Above: A Wood Warbler
This lovely little bird was awaiting us after a long walk uphill from one of the beaches we visited. We got back to the car park and were taking on board drinks when I saw it and decided to see what it was. Surprisingly, it let somebody (not me) within about a metre before flying off. I follwed it as it fed around the rocks next to the car park, bouncing around and flying from one rock to the next.
Above: A view of the rear of the Wood Warbler.
I like the way all the primaries, secondaries and tertiary feathers can all be seen, and that its head is to one side as though it's contemplating where the next meal is!
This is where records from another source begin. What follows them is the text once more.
First-principles data

According to LDA, Sr4TeSeH4 in P2/m (remark: doubtful: it includes the strain energy of another functional's geometry) has a Sr2TeH2–Sr2SeH2 mixing energy (I4/mmm endmembers as reference) of 7.433 meV/atom.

Simulation summary

| crystal | symmetry | system | theory | result |
|---|---|---|---|---|
| Cd4SSeTe2 | Pm | +1% uniaxial strain along [010] | DFT-PBE | a-axis lattice constant 7.303 Å; length of lattice vector b 4.514 Å; lattice constant c 7.707 Å; crystal density 5.333 g/cm3; mean distance to the closest neighbouring atom 2.670 Å; shortest center-to-vertex distance in the Te coordination polyhedron 2.800 Å |
| Sc4Pt5Ni2Ge2 | Pbam | - | DFT-PBE | a-axis lattice constant 6.379 Å; length of lattice vector b 16.41 Å; lattice constant c 4.049 Å |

* Mg14VGa (Amm2): r²SCAN density of states within about 0.4 eV of the Fermi level 0.404 states/eV per atom, spin polarisation near the Fermi level 5.38 %, largest spin moment on one atom 2.855 μB
* NaSb (F-43m): r²SCAN energy of formation 0.60 eV/atom; vs measured: NaSb (monoclinic, P21/c): formation enthalpy = -15.8 kcal/mol (298 K)
* InBP2 (P-4m2): WC (remark: doubtful: the gap is so narrow that the bands may be crossed or inverted) computed smallest direct gap 0.395 eV
* rock-salt TiN, +1.5% biaxial strain in the (110) plane: PET-OMat-S (machine-learned potential) (remark: without LO-TO splitting) top optical phonon 483 cm-1
* rock-salt NbN: PBE density of states within about 0.2 eV of the Fermi level 0.455 states/eV per atom, mean Fermi velocity 8.640 10⁵ m/s, shear modulus (Hill average) 124.3 GPa, Young's modulus (Hill average) 328.9 GPa, elastic constant C11 646.1 GPa, elastic constant C12 141.5 GPa; vs measured: shear modulus = 165 GPa (Voigt average of elastic constants measured by neutron scattering), Young's modulus = 400 GPa (sound velocity), C11 = 608 GPa (295 K, neutron scattering), C12 = 134 GPa (295 K, neutron scattering)
* Ba2CuTeSe6 (I4/m), at 0.5 GPa: PET-OMat-S (machine-learned potential) volume 29.0 Å³/atom
* zinc-blende GaN (F-43m), +2.25% uniaxial strain along [111]: Tersoff (force field) energy relative to the unstrained cell 5.675 meV/atom, uniaxial stress, positive in tension 7.141 GPa
* Ti4GaAl3 (Pmmm), +1.5% biaxial strain in the (010) plane: LDA computed band gap 0.00 eV
* AgCuNiAl (F-43m): LDA volume 12.6 Å³/atom
* WV2ReS8 (P-6m2), on the lattice of WMo2ReS8: PBE+D3(BJ) spin polarisation near the Fermi level -5.70 %
* GaAlN2 (P3m1): PBE hole mass (harmonic mean over directions) 0.721 m_e
* Nb2CrN3 (Immm), at 3 GPa: PBEsol net moment 0.41 μB/atom
* Li2InGaO4 (P-6m2): MACE-MPA-0 (machine-learned potential) volume 12.6 Å³/atom
* Co2Mn (I4/mcm): PBEsol energy of formation 0.29 eV/atom
* Mg3Pb2SiCl18, nanosheet: r²SCAN energy of formation -1.38 eV/atom
* MoN (P63/mmc), +1.6% uniaxial strain along [0001], other dimensions held: MACE-MPA-0 (machine-learned potential) energy relative to the unstrained cell 6.638 meV/atom, uniaxial stress, positive in tension 13.11 GPa
* Y2Ni3PCl (R3m), -1% uniaxial strain along [0001]: PBE lattice constant a 5.350 Å, lattice constant c 14.89 Å, density 5.673 g/cm³, mean distance to the nearest neighbour 2.390 Å, shortest distance from Y to its first shell of neighbours 2.713 Å, longest distance from Y to its first shell of neighbours 3.188 Å
* InGa3Al2N6 (Cm), -2% uniaxial strain along [100]: PBEsol hole mass (harmonic mean over directions) 0.596 m_e, energy relative to the unstrained cell 3.865 meV/atom, uniaxial stress, positive in tension -5.172 GPa
* SnGe7Si2 (R3m), -1% biaxial strain in the (0001) plane: PBE computed band gap 0.00 eV
* BaCaTi2O6 (Pmm2), +3% uniaxial strain along [010]: MACE-MPA-0 (machine-learned potential) volume 12.9 Å³/atom
* Bi3SbSe2Te4, nanosheet, -0.75% biaxial strain in its plane: PBE+rVV10L (remark: doubtful) ionization energy 5.62 eV
* TaNbCN (R3m), +1% biaxial strain in the (0001) plane: MACE-MPA-0 (machine-learned potential) energy relative to the unstrained cell 2.710 meV/atom, mean in-plane stress, positive in tension 3.805 GPa
* Rb2PbMgBr6 (P4/mmm), at 1.5 GPa: HSE06 computed band gap 2.50 eV
* Ga2O3 (P-3m1): PBE bulk modulus 51 GPa; vs measured: Ga2O3 (β, C2/m): bulk modulus = 202 GPa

Computed values

NbLaNaKO5 [P4/nmm] by HSE06 -> calculated bandgap energy 5.1 eV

formula  space group  theory  ratio of the heavier carrier's mean mass to the lighter one's
monoclinic Na₅AgSb₂S₆  Pm  derived from a calculation of effective masses (r2SCAN on HSE06's structure, without spin-orbit coupling)  1.90
monoclinic Na₃Li₂ReO₆  C2/m  r2SCAN  1.96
Simulation summary

[HSEsol+SOC] CCuGaLaOs2 in #99 (remark: doubtful: it includes the strain energy of another functional's geometry): E_mix (ref. LaOs2Ga2C and LaOs2Cu2C, both P4/mmm) = -82.93 meV/atom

Above: Side view of the Wood Warbler.
Above: A Firecrest
A terrible photograph (the bird was too close for the camera to focus!) - but none the less the bird can be identified as a Firecrest. The long walk was worth it just to see this bird! At the end of this walk was the Wood Warbler (as above).
Above: A Hooded Crow
Whilst scouring the beachfront restaurants for (cheap) places to eat, I watched this Hooded Crow walking and hopping around the rock pools. I found this to be interesting behaviour...
Above: This is the exact point when the Hooded Crow picked out a crab from the rock pool!
On the second to last day, we went out for a pre-breakfast walk to the river in Orosei where there were plenty of birds flitting around including Cetti's Warblers, Jays, Turtle Doves and more Coot & Moorhen than we'd seen at countless other water sites.
The best find wasn't mine though as my dad got there first...
Above: How many Night Herons can you see in this photograph? You should be able to find a handful of them...
I guess it was a family party. They didn't move and it took me a while to realise there were five, but good views were had.